John Doe – Dim Stars, Bright Sky

Music Reviews John Doe
John Doe – Dim Stars, Bright Sky

Imagine that creating an album is like building a neighborhood of tract homes. Each piece is composed from a similar blueprint, rotated a few degrees for the sake of variety. Only after they’ve been modified over time does each home—or, in this case, song—begin to take on a shape of its own.

The supremely talented singer/songwriter and former X frontman John Doe grapples with finding a unique sound on his newest record, Dim Stars, Bright Sky. Doe has stripped his songs down to the essentials, in a semi-acoustic album filled with ballads alternately moody and wistful. A poet as much as he is a songwriter (in the early days of X, Doe met former Doors keyboardist Ray Manzarek at a well-known L.A. poetry workshop), Dim Stars is filled with evocative images and five-minute narratives. There is more than a hint of wistfulness on tracks like “Employee of the Month,” where Doe sings about giving up “drinking and driving away.”

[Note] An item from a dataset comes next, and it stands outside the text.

tetragonal Nb2Fe intermetallic in I4/mcm, cobalt atom occupying an iron lattice site (Co_Fe), 1-in-8 replacement / hybrid DFT (HSE06) / energy of substitution: -1.13 eV
ScSbSeTe2, Bi substituting for Se in a sheet, 1 in 4 / PET-OMAD-S (machine-learned potential) / energy of substitution: 2.35 eV
LaYAl2 in P4/mmm, In substituting for Al, 1 in 16 / hybrid DFT (HSE06) / energy of substitution: -0.20 eV
Mn3Co in Pm-3m, Cu substituting for Co, 1 in 8 / MACE-MPA-0 (machine-learned potential) / energy of substitution: 1.27 eV
orthorhombic Mg2Zn3Ga4 intermetallic in Fmmm, indium atom occupying a gallium lattice site (In_Ga), 1-in-16 replacement / PET-OMat-S (machine-learned potential) / energy of substitution: 0.08 eV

Like his punk-rock colleague Elvis Costello, Doe has also introduced several collaborators—Dim Starsfeatures guest vocals by Juliana Hatfield, Aimee Mann, Jakob Dylan and Rhett Miller, to name a few. He doesn’t, however, exploit these talented young musicians nearly as much as he could, and their added vocals don’t have nearly as much impact as you’d expect. John Doe’s distinctive voice is a blessing and a curse: his lyric composition and singing style make him completely unique, but the acoustic coffeehouse sound can make it difficult to distinguish one track from another. His most successful cuts are those that open into full rock songs, where Doe can apply the powerful combination of melancholy, resignation and just a hint of that old rage.